### What you should do
List every office suite named in the comments on office software and Linux gaming below, giving each one once.

━━━━━ Document excerpt ━━━━━

MS Office is definitely still the gold standard. If you haven't tried it though I really recommend OnlyOffice. I've been very impressed with how clean and well designed it is.
Open Office or Softmake Office are free and have great compatibilty with MS Office. If I really need to make sure compatability is great, I use the free online version of MS Office.
my guy ms office is just web apps. go to the website
@yorimirus do you have dual boot? If so does it affect your overall performance as in slow down in games?
@@POLARICEEE Indeed. Though like I said I mainly use it for ms office or if a friend of mine wants to play a game that doesnt work on linux.
I did not notice any major slow downs in games besides space engineers. You do sometimes encounter bugs, but most games are playable. I assume gaming under linux is going to be a bit slower considering all the stuff involved (DXVK, wine syscall translation, gamescope if you use that), but it's not noticeable unless you measure it.
Windows games were made for Windows. Windows games are not supposed to run on Linux. We made it work anyway. So yeah, hiccups are to be expected, but we made so many games just work. That's impressive work.

━━━━━ Information supplied ━━━━━

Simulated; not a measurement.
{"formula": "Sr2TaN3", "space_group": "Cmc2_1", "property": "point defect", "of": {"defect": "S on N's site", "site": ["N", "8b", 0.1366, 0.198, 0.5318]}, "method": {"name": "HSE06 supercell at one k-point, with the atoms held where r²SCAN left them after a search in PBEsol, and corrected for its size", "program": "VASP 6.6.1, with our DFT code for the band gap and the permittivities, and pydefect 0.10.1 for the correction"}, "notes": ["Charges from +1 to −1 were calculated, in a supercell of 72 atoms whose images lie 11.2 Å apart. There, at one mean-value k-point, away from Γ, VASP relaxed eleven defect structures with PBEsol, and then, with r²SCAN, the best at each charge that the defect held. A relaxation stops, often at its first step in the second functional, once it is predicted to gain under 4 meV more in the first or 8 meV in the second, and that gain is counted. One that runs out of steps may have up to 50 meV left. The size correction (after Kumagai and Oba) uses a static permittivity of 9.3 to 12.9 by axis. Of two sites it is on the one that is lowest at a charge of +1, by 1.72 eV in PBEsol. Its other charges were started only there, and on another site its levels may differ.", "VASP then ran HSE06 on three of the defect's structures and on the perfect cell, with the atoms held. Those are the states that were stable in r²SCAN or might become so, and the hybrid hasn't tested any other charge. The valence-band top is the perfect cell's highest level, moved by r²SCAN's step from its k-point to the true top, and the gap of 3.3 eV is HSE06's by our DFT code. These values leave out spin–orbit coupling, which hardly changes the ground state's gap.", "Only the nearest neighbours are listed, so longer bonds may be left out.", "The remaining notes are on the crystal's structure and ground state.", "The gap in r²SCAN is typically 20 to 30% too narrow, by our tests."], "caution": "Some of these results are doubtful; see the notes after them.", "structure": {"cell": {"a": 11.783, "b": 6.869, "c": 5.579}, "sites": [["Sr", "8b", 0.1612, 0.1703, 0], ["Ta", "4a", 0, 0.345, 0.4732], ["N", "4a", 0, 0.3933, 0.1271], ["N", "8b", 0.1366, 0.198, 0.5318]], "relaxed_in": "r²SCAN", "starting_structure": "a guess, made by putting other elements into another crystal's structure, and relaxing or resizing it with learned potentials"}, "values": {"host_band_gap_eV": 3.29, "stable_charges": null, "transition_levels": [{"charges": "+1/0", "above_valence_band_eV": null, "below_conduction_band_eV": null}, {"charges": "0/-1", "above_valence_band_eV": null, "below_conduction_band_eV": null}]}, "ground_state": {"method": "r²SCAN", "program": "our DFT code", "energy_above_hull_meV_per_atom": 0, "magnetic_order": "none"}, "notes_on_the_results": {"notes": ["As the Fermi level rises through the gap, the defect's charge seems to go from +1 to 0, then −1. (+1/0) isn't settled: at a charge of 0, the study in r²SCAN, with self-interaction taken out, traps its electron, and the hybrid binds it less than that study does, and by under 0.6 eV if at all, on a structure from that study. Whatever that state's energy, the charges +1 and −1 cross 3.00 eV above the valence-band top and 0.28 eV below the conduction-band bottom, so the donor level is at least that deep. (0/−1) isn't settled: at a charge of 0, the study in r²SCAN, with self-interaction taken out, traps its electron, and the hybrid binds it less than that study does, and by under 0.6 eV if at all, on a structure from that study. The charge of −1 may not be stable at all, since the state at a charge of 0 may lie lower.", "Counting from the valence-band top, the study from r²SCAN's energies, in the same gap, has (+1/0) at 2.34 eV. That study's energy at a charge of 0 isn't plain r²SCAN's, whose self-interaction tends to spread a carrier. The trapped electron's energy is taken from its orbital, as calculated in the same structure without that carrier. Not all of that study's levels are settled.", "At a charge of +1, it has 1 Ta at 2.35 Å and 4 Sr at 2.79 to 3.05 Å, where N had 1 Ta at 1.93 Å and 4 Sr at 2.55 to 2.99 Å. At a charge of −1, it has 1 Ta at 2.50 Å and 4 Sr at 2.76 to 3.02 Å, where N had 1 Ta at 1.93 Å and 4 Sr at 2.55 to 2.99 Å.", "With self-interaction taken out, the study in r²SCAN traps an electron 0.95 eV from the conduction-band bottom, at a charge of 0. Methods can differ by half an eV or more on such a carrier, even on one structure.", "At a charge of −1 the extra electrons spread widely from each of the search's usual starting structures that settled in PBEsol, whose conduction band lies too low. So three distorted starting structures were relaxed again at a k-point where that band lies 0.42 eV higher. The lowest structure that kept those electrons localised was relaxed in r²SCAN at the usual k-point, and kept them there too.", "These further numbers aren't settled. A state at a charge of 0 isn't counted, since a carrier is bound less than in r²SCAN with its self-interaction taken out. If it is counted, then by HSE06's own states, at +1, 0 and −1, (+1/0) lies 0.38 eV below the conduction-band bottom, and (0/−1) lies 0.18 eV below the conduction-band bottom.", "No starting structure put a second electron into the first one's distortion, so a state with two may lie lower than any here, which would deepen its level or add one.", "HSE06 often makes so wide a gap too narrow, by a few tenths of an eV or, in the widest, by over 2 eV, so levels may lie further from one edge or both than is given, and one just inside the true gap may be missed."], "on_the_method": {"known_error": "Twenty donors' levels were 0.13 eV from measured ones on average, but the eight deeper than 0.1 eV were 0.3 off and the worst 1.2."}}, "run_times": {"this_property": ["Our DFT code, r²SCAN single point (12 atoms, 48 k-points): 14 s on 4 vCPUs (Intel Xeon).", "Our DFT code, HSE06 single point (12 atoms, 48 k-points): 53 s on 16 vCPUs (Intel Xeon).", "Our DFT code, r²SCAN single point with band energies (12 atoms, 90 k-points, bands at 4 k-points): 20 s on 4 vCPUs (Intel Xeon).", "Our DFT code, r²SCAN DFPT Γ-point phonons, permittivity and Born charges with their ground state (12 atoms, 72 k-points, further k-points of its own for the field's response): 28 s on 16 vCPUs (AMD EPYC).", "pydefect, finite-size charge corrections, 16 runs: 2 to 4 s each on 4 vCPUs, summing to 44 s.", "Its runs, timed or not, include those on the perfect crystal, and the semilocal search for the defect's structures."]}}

━━━━━
━━━━━ Information supplied ━━━━━

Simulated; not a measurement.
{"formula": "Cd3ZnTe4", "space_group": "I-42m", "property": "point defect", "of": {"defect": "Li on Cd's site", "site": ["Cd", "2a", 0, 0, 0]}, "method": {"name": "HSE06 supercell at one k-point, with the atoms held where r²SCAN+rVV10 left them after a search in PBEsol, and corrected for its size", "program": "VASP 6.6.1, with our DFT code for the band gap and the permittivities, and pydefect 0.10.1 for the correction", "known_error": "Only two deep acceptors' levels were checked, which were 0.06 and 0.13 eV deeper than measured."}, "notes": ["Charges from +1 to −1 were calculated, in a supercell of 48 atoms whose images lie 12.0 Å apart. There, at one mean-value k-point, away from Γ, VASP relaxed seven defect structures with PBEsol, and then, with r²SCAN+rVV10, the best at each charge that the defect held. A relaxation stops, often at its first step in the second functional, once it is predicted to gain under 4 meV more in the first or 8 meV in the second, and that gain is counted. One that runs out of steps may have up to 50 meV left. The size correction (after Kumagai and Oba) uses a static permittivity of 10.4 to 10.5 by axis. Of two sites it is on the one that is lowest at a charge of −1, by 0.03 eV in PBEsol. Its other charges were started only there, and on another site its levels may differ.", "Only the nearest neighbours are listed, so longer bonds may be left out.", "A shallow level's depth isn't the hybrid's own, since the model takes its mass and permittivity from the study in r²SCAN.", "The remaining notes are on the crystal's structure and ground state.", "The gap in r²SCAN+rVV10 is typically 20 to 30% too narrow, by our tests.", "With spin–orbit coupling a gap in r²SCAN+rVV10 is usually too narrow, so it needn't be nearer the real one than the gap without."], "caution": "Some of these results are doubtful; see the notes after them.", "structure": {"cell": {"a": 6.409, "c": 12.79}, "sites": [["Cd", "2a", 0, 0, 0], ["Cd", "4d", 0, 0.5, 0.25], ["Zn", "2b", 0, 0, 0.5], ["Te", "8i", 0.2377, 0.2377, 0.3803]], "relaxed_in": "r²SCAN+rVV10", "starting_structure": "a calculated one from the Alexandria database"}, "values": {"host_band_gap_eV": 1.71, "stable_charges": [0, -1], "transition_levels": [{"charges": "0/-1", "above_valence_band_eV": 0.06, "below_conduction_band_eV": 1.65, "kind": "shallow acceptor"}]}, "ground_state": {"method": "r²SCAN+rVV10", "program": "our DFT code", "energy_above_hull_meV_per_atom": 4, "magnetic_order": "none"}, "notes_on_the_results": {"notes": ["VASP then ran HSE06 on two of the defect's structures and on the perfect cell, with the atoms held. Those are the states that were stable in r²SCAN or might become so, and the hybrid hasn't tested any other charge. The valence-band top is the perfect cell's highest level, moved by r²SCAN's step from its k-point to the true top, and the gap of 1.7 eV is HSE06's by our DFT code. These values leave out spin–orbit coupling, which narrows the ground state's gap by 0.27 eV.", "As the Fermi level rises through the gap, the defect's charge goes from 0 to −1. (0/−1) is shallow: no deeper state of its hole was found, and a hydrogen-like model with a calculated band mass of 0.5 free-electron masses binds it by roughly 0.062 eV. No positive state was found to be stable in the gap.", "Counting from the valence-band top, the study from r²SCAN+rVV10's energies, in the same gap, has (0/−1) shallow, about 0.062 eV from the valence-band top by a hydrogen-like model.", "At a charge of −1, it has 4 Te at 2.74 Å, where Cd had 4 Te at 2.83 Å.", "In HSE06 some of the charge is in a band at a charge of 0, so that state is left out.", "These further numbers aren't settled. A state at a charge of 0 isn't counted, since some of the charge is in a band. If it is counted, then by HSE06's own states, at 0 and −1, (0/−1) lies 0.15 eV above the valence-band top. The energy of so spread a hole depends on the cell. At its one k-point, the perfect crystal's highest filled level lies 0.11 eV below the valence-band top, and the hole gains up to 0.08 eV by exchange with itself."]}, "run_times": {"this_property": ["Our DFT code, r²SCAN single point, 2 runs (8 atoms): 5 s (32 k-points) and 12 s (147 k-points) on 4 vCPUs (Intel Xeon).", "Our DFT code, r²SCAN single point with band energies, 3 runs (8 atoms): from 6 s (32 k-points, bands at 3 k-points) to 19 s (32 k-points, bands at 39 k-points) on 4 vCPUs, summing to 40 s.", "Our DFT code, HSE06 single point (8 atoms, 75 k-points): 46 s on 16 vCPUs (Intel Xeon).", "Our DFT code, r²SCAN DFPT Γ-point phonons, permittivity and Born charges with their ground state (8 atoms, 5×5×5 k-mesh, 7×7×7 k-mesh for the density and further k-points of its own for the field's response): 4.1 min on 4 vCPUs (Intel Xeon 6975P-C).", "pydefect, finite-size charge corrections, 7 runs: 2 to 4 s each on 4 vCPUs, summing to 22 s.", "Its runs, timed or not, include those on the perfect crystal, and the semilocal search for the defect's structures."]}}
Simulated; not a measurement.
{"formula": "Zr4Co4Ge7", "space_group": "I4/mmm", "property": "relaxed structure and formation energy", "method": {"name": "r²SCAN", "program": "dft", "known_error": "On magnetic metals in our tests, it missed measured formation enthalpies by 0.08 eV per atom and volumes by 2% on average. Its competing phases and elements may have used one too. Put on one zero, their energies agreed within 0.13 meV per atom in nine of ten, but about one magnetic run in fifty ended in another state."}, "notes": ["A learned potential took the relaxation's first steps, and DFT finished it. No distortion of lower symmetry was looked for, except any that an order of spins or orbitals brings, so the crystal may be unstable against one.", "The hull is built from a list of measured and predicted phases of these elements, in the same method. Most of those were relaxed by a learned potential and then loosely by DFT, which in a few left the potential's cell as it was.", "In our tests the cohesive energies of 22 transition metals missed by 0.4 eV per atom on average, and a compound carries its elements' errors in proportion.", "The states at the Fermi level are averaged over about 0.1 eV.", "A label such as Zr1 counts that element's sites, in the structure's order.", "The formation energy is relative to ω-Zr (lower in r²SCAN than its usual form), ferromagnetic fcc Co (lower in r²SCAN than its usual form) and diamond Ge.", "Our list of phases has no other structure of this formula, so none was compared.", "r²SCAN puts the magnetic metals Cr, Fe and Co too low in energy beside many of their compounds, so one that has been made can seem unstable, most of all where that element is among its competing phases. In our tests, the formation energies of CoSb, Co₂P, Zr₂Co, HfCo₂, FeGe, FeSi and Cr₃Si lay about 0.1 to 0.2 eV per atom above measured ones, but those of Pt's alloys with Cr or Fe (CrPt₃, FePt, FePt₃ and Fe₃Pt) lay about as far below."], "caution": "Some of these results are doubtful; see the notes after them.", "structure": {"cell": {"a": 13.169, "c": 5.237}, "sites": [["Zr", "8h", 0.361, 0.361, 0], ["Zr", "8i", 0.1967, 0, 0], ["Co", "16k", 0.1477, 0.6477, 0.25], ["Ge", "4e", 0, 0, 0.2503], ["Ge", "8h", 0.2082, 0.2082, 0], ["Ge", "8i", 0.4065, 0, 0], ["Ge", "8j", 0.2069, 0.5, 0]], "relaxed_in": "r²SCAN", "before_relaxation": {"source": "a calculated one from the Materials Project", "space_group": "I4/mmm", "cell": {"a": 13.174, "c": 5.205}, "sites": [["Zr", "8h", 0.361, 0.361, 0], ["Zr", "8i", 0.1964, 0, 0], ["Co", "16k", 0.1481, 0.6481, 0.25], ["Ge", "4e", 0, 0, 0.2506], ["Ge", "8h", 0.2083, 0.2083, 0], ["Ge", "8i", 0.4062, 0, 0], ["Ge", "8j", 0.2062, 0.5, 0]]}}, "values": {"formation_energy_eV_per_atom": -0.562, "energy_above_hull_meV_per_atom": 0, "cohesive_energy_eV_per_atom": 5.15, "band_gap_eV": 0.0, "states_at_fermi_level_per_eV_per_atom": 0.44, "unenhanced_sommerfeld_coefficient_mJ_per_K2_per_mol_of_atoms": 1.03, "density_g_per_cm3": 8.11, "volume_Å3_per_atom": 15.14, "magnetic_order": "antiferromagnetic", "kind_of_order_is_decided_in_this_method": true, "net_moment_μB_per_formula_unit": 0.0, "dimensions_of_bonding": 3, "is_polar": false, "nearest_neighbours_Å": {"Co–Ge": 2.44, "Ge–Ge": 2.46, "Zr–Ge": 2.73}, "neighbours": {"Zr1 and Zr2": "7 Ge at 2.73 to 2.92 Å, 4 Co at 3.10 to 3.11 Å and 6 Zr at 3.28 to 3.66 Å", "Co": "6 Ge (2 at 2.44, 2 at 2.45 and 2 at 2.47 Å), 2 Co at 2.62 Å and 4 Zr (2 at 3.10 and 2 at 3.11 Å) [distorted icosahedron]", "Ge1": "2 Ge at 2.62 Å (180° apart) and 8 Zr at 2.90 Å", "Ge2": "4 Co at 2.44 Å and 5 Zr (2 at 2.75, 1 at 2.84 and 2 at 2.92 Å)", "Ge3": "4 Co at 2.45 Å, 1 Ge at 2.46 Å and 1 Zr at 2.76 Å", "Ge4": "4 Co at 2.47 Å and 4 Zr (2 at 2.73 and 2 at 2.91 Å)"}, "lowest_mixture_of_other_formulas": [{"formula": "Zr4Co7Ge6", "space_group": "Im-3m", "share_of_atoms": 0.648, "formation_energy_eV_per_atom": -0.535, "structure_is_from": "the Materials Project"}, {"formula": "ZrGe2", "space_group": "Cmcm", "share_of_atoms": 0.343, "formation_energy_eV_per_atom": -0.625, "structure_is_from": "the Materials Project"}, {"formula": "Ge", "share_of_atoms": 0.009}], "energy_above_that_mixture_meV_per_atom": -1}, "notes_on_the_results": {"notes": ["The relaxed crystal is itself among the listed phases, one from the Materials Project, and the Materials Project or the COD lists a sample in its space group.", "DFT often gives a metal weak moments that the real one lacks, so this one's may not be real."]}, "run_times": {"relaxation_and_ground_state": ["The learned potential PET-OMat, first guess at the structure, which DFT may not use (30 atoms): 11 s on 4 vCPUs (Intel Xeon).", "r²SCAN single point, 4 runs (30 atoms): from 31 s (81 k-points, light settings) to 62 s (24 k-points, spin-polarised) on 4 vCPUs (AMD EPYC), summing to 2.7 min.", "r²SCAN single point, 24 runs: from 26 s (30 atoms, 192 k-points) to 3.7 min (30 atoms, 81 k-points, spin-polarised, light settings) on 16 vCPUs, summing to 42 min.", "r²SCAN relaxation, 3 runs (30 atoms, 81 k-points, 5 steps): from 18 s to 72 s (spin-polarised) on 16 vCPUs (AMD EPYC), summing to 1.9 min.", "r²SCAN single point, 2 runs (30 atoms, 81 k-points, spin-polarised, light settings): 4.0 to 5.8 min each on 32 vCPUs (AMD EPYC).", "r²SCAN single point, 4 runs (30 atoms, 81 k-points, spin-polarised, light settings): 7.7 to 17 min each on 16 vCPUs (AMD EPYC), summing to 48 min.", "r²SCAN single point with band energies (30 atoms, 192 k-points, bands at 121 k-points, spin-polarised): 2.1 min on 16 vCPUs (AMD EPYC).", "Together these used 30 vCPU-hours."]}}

━━━━━

### Answer space
MS Office, OnlyOffice, Open Office, Softmake Office